Tuesday, March 9, 2010

Philadelphia Primarily/Society for Photographic Education Conference Secondarily


[Marcel Duchamp's Étant Donné]

I stopped in Philly for the first time on my way to Houston. I love this city! On the agenda (aside from the conference): Philadelphia Museum of Art (Marcel Duchamp’s The Bride Stripped Bare by Her Bachelors Even/The Large Glass and Étant Donné), the Mutter Museum, and the Fabric Workshop. Surprises that occurred along the way: Rocky Balboa’s statue and the run up the main staircase of the museum for Alexis (thanks to Nancy I was able to do this in public and call it performance art – video coming after Alexis emails it to me), Cézanne’s The Large Bathers, Bruce Nauman’s Days and Giorni sound pieces, an Oscar Munoz exhibition, Philagrafika 2010: The Graphic Unconscious (one of my favorites thanks to discovering his work at FotoFest ten years ago). The Fabric Workshop and the Cai Guo-Qiang exhibition were a bit of a let down because I was expecting bigger and better things but I did manage to pick up a fuzzy blue piece of wool that resembled cotton candy for Nancy from the floor.

++++++++++++++++++++

The problem:
Decide whether each of these statements agrees with the post about the Philadelphia stop, answering yes or no and quoting the words that decide it.
1. The writer stopped in Philly while traveling to Houston.
2. The Fabric Workshop and the Cai Guo-Qiang exhibition turned out better than the writer had expected.
3. The piece of wool picked up for Nancy was blue.

Record set:
++++++++++++++++++++

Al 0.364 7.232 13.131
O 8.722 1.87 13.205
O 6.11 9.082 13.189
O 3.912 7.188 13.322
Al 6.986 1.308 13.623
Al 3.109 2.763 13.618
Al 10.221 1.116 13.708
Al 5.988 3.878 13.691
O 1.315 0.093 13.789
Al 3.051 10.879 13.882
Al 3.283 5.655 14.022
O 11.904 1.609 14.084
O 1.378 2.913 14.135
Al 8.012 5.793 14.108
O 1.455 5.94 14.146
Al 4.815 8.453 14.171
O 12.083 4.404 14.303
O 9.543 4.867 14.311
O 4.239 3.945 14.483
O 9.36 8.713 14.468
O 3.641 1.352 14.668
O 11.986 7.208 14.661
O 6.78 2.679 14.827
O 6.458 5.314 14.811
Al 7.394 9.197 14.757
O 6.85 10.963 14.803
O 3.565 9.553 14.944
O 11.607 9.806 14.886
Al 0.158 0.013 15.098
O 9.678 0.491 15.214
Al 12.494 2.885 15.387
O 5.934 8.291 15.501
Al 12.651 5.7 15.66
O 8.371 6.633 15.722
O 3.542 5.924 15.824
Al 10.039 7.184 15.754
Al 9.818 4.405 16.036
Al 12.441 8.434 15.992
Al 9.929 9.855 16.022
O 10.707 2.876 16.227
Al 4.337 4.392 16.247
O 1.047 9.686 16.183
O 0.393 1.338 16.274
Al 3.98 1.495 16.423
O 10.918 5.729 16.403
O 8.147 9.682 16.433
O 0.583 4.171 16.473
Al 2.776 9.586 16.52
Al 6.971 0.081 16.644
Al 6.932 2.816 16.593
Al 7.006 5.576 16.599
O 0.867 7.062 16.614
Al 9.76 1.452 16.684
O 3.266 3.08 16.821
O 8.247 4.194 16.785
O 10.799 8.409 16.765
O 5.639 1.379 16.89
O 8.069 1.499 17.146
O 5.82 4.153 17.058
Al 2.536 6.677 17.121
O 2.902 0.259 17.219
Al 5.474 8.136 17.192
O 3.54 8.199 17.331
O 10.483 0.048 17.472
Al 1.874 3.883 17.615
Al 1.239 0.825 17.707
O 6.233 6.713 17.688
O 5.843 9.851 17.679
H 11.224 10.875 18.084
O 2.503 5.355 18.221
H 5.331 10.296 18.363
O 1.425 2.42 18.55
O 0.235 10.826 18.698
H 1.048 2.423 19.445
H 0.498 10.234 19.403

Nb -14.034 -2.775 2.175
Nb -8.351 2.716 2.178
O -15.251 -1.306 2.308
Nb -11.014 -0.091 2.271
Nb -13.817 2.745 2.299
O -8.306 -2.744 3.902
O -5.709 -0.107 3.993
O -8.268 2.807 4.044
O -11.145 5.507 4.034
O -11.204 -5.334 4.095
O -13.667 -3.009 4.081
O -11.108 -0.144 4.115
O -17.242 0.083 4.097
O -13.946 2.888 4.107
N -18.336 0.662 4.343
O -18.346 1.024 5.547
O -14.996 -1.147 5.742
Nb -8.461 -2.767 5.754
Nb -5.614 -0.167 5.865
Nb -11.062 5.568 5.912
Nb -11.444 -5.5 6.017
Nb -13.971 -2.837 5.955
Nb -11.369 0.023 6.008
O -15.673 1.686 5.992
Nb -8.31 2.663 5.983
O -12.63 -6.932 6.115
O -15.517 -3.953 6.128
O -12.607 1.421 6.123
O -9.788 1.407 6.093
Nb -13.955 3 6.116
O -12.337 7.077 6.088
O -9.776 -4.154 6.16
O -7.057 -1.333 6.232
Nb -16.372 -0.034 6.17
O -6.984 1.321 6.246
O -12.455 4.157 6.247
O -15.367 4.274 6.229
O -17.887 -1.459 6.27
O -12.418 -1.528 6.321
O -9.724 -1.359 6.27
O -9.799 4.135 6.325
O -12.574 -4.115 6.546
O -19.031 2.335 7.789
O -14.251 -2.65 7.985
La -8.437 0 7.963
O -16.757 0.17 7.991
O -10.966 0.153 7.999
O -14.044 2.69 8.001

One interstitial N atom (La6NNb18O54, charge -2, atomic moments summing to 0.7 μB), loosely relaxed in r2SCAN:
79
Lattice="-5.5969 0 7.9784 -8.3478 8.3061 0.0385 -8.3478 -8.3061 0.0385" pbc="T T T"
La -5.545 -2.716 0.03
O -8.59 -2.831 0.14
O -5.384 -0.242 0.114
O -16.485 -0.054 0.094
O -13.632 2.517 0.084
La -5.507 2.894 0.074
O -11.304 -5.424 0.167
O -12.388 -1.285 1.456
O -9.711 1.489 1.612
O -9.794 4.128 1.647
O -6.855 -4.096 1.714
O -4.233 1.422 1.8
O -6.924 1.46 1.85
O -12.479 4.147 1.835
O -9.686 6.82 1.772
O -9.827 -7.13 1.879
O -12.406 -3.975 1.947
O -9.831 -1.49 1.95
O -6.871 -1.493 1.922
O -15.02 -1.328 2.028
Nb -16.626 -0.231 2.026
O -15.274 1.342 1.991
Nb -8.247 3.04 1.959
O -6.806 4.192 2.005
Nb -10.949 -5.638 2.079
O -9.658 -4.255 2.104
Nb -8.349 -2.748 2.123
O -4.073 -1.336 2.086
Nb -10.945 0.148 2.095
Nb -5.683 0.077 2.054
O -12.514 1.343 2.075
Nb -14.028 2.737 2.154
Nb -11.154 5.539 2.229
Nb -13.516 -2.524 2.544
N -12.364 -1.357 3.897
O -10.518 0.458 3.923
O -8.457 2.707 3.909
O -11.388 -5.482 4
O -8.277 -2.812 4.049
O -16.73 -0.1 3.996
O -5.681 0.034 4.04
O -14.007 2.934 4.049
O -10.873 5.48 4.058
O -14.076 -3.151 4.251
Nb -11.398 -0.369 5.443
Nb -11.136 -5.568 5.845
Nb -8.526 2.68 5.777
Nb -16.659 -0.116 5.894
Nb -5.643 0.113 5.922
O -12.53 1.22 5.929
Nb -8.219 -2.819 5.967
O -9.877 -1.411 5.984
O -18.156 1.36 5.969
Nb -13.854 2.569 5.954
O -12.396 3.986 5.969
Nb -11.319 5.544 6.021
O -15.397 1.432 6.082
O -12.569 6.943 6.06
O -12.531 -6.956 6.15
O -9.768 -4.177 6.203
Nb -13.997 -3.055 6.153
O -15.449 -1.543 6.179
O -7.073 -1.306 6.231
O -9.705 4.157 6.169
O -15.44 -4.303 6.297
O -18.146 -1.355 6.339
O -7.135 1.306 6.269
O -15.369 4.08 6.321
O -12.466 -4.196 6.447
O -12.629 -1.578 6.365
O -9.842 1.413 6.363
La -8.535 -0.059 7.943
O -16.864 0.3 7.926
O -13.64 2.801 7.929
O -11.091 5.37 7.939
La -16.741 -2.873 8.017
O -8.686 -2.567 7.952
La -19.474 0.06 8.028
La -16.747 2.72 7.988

++++++++++++++++++++

Answer space:
1. Yes: "I stopped in Philly for the first time on my way to Houston."
2. No: "were a bit of a let down because I was expecting bigger and better things"
3. Yes: "a fuzzy blue piece of wool that resembled cotton candy for Nancy"